The expected answer holds every line from the first line of the data below through the line containing "Ir -0.024 4.656 3.223", exactly as written, and no other line.

(Stored data entries)
= = = = = = =

Relaxed structures: Zr4MoIr3

One point defect at a time was put into Zr4MoIr3: Zr vacancy; Ir-on-Zr antisite. The perfect cell has 32 atoms. Its lattice was held, and the atoms relaxed.

Zr4MoIr3 (I4/mmm), relaxed in r2SCAN+D3(BJ)-ATM:
{"group": "I4/mmm", "cell": {"a": 4.683, "c": 12.931}, "sites": [["Ir", "2b", 0, 0, 0.5], ["Ir", "4e", 0, 0, 0.25], ["Mo", "2a", 0, 0, 0], ["Zr", "8g", 0, 0.5, 0.1251]]}

A neutral Zr vacancy in Zr4MoIr3 (I4/mmm), 32-atom cell, relaxed in r2SCAN:
31
Lattice="4.6947 4.6947 0 -4.6947 4.6947 0 0 -4.6947 12.9622" pbc="T T T"
Zr 0 2.347 1.624
Zr -2.347 4.695 1.648
Zr 2.347 4.695 1.591
Zr 0 7.042 1.624
Ir 0.025 0 3.25
Ir 2.347 2.328 3.241
Ir -2.347 2.367 3.241
Ir -0.025 4.695 3.25
Zr 0 2.347 4.895
Zr 2.347 4.695 4.868
Zr 0 7.042 4.895
Zr -2.347 4.695 5.031
Ir -0.038 0 6.485
Mo -2.347 2.331 6.492
Mo 2.347 2.364 6.492
Ir 0.038 4.695 6.485
Zr 0 -2.347 8.091
Zr -2.347 0 8.071
Zr 0 2.347 8.091
Ir -0.026 0 9.724
Ir -2.347 2.302 9.732
Ir 2.347 2.393 9.732
Ir 0.026 4.695 9.724
Zr 2.347 0 11.155
Zr 0 -2.347 11.324
Zr -2.347 0 11.31
Zr 0 2.347 11.324
Ir 2.347 -2.34 12.953
Mo 0.012 0 12.959
Mo 4.683 0 12.959
Ir 2.347 2.34 12.953

A neutral Zr vacancy in Zr4MoIr3 (I4/mmm), 32-atom cell, relaxed in PBEsol:
31
Lattice="4.6562 4.6562 0 -4.6562 4.6562 0 0 -4.6562 12.8539" pbc="T T T"
Zr 0 2.328 1.609
Zr -2.328 4.656 1.629
Zr 2.328 4.656 1.585
Zr 0 6.984 1.609
Ir 0.024 0 3.223
Ir -2.328 2.348 3.221
Ir 2.328 2.308 3.221
Ir -0.024 4.656 3.223
Zr 2.328 4.656 4.829
Zr 0 2.328 4.853
Zr 0 6.984 4.853
Zr -2.328 4.656 4.982
Ir -0.029 0 6.441
Mo -2.328 2.316 6.443
Mo 2.328 2.34 6.443
Ir 0.029 4.656 6.441
Zr 0 -2.328 8.024
Zr -2.328 0 8.009
Zr 0 2.328 8.024
Ir -0.012 0 9.635
Ir -2.328 2.302 9.64
Ir 2.328 2.354 9.64
Ir 0.012 4.656 9.635
Zr 2.328 0 11.081
Zr 0 -2.328 11.226
Zr -2.328 0 11.209
Zr 0 2.328 11.226
Ir 2.328 -2.321 12.841
Mo 0.01 0 12.848
Mo 4.646 0 12.848
Ir 2.328 2.321 12.841

A neutral Zr vacancy in Zr4MoIr3 (I4/mmm), 32-atom cell, relaxed in r2SCAN+D3(BJ)-ATM:
31
Lattice="4.6829 4.6829 0 -4.6829 4.6829 0 0 -4.6829 12.9315" pbc="T T T"
Zr 0 2.341 1.62
Zr -2.341 4.683 1.643
Zr 2.341 4.683 1.589
Zr 0 7.024 1.62
Ir 0.025 0 3.242
Ir 2.341 2.322 3.234
Ir -2.341 2.361 3.234
Ir -0.025 4.683 3.242
Zr 0 2.341 4.884
Zr 2.341 4.683 4.857
Zr 0 7.024 4.884
Zr -2.341 4.683 5.019
Ir -0.035 0 6.472
Mo -2.341 2.327 6.478
Mo 2.341 2.356 6.478
Ir 0.035 4.683 6.472
Zr 0 -2.341 8.072
Zr -2.341 0 8.053
Zr 0 2.341 8.072
Ir -0.021 0 9.698
Ir -2.341 2.301 9.706
Ir 2.341 2.382 9.706
Ir 0.021 4.683 9.698
Zr 2.341 0 11.133
Zr 0 -2.341 11.297
Zr -2.341 0 11.282
Zr 0 2.341 11.297
Ir 2.341 -2.334 12.922
Mo 0.011 0 12.927
Mo 4.672 0 12.927
Ir 2.341 2.334 12.922

A neutral Ir-on-Zr antisite in Zr4MoIr3 (I4/mmm), 32-atom cell, relaxed in r2SCAN:
32
Lattice="4.6947 4.6947 0 -4.6947 4.6947 0 0 -4.6947 12.9622" pbc="T T T"
Zr 2.347 4.695 1.539
Zr 0 2.347 1.618
Zr 0 7.042 1.618
Zr -2.347 4.695 1.684
Ir 0.031 0 3.24
Ir -0.031 4.695 3.24
Ir -2.347 2.334 3.277
Ir 2.347 2.36 3.277
Zr 2.347 4.695 4.794
Zr 0 2.347 4.883
Zr 0 7.042 4.883
Zr -2.347 4.695 5.036
Ir -0.089 0 6.473
Mo 2.347 2.305 6.54
Mo -2.347 2.39 6.54
Ir 0.089 4.695 6.473
Zr 0 -2.347 8.124
Zr -2.347 0 8.083
Ir 2.347 0 8.101
Zr 0 2.347 8.124
Ir -0.04 0 9.674
Ir -2.347 2.2 9.742
Ir 2.347 2.494 9.742
Ir 0.04 4.695 9.674
Zr 2.347 0 11.058
Zr 0 -2.347 11.326
Zr 0 2.347 11.326
Zr -2.347 0 11.407
Ir 2.347 -2.342 12.958
Mo 0.012 0 12.954
Mo 4.683 0 12.954
Ir 2.347 2.342 12.958

A neutral Ir-on-Zr antisite in Zr4MoIr3 (I4/mmm), 32-atom cell, relaxed in PBEsol:
32
Lattice="4.6562 4.6562 0 -4.6562 4.6562 0 0 -4.6562 12.8539" pbc="T T T"
Zr 2.328 4.656 1.534
Zr 0 2.328 1.604
Zr 0 6.984 1.604
Zr -2.328 4.656 1.668
Ir 0.025 0 3.218
Ir -2.328 2.324 3.247
Ir 2.328 2.332 3.247
Ir -0.025 4.656 3.218
Zr 0 2.328 4.838
Zr 2.328 4.656 4.756
Zr 0 6.984 4.838
Zr -2.328 4.656 4.986
Ir -0.074 0 6.429
Ir 0.074 4.656 6.429
Mo 2.328 2.295 6.479
Mo -2.328 2.361 6.479
Zr -2.328 0 8.011
Ir 2.328 0 8.05
Zr 0 -2.328 8.053
Zr 0 2.328 8.053
Ir -0.049 0 9.602
Ir -2.328 2.193 9.643
Ir 2.328 2.464 9.643
Ir 0.049 4.656 9.602
Zr 2.328 0 10.981
Zr 0 -2.328 11.23
Zr 0 2.328 11.23
Zr -2.328 0 11.318
Ir 2.328 -2.319 12.842
Mo 0.009 0 12.846
Mo 4.647 0 12.846
Ir 2.328 2.319 12.842

A neutral Ir-on-Zr antisite in Zr4MoIr3 (I4/mmm), 32-atom cell, relaxed in r2SCAN+D3(BJ)-ATM:
32
Lattice="4.6829 4.6829 0 -4.6829 4.6829 0 0 -4.6829 12.9315" pbc="T T T"
Zr 2.341 4.683 1.537
Zr 0 2.341 1.614
Zr 0 7.024 1.614
Zr -2.341 4.683 1.679
Ir 0.03 0 3.234
Ir -0.03 4.683 3.234
Ir -2.341 2.33 3.268
Ir 2.341 2.353 3.268
Zr 2.341 4.683 4.784
Zr 0 2.341 4.871
Zr 0 7.024 4.871
Zr -2.341 4.683 5.023
Ir -0.086 0 6.459
Mo 2.341 2.301 6.523
Mo -2.341 2.382 6.523
Ir 0.086 4.683 6.459
Zr 0 -2.341 8.104
Zr -2.341 0 8.062
Ir 2.341 0 8.087
Zr 0 2.341 8.104
Ir -0.042 0 9.652
Ir -2.341 2.197 9.715
Ir 2.341 2.486 9.715
Ir 0.042 4.683 9.652
Zr 2.341 0 11.036
Zr 0 -2.341 11.299
Zr 0 2.341 11.299
Zr -2.341 0 11.382
Ir 2.341 -2.335 12.926
Mo 0.012 0 12.923
Mo 4.671 0 12.923
Ir 2.341 2.335 12.926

= = = = = = =

> **SOLUTION**
Relaxed structures: Zr4MoIr3

One point defect at a time was put into Zr4MoIr3: Zr vacancy; Ir-on-Zr antisite. The perfect cell has 32 atoms. Its lattice was held, and the atoms relaxed.

Zr4MoIr3 (I4/mmm), relaxed in r2SCAN+D3(BJ)-ATM:
{"group": "I4/mmm", "cell": {"a": 4.683, "c": 12.931}, "sites": [["Ir", "2b", 0, 0, 0.5], ["Ir", "4e", 0, 0, 0.25], ["Mo", "2a", 0, 0, 0], ["Zr", "8g", 0, 0.5, 0.1251]]}

A neutral Zr vacancy in Zr4MoIr3 (I4/mmm), 32-atom cell, relaxed in r2SCAN:
31
Lattice="4.6947 4.6947 0 -4.6947 4.6947 0 0 -4.6947 12.9622" pbc="T T T"
Zr 0 2.347 1.624
Zr -2.347 4.695 1.648
Zr 2.347 4.695 1.591
Zr 0 7.042 1.624
Ir 0.025 0 3.25
Ir 2.347 2.328 3.241
Ir -2.347 2.367 3.241
Ir -0.025 4.695 3.25
Zr 0 2.347 4.895
Zr 2.347 4.695 4.868
Zr 0 7.042 4.895
Zr -2.347 4.695 5.031
Ir -0.038 0 6.485
Mo -2.347 2.331 6.492
Mo 2.347 2.364 6.492
Ir 0.038 4.695 6.485
Zr 0 -2.347 8.091
Zr -2.347 0 8.071
Zr 0 2.347 8.091
Ir -0.026 0 9.724
Ir -2.347 2.302 9.732
Ir 2.347 2.393 9.732
Ir 0.026 4.695 9.724
Zr 2.347 0 11.155
Zr 0 -2.347 11.324
Zr -2.347 0 11.31
Zr 0 2.347 11.324
Ir 2.347 -2.34 12.953
Mo 0.012 0 12.959
Mo 4.683 0 12.959
Ir 2.347 2.34 12.953

A neutral Zr vacancy in Zr4MoIr3 (I4/mmm), 32-atom cell, relaxed in PBEsol:
31
Lattice="4.6562 4.6562 0 -4.6562 4.6562 0 0 -4.6562 12.8539" pbc="T T T"
Zr 0 2.328 1.609
Zr -2.328 4.656 1.629
Zr 2.328 4.656 1.585
Zr 0 6.984 1.609
Ir 0.024 0 3.223
Ir -2.328 2.348 3.221
Ir 2.328 2.308 3.221
Ir -0.024 4.656 3.223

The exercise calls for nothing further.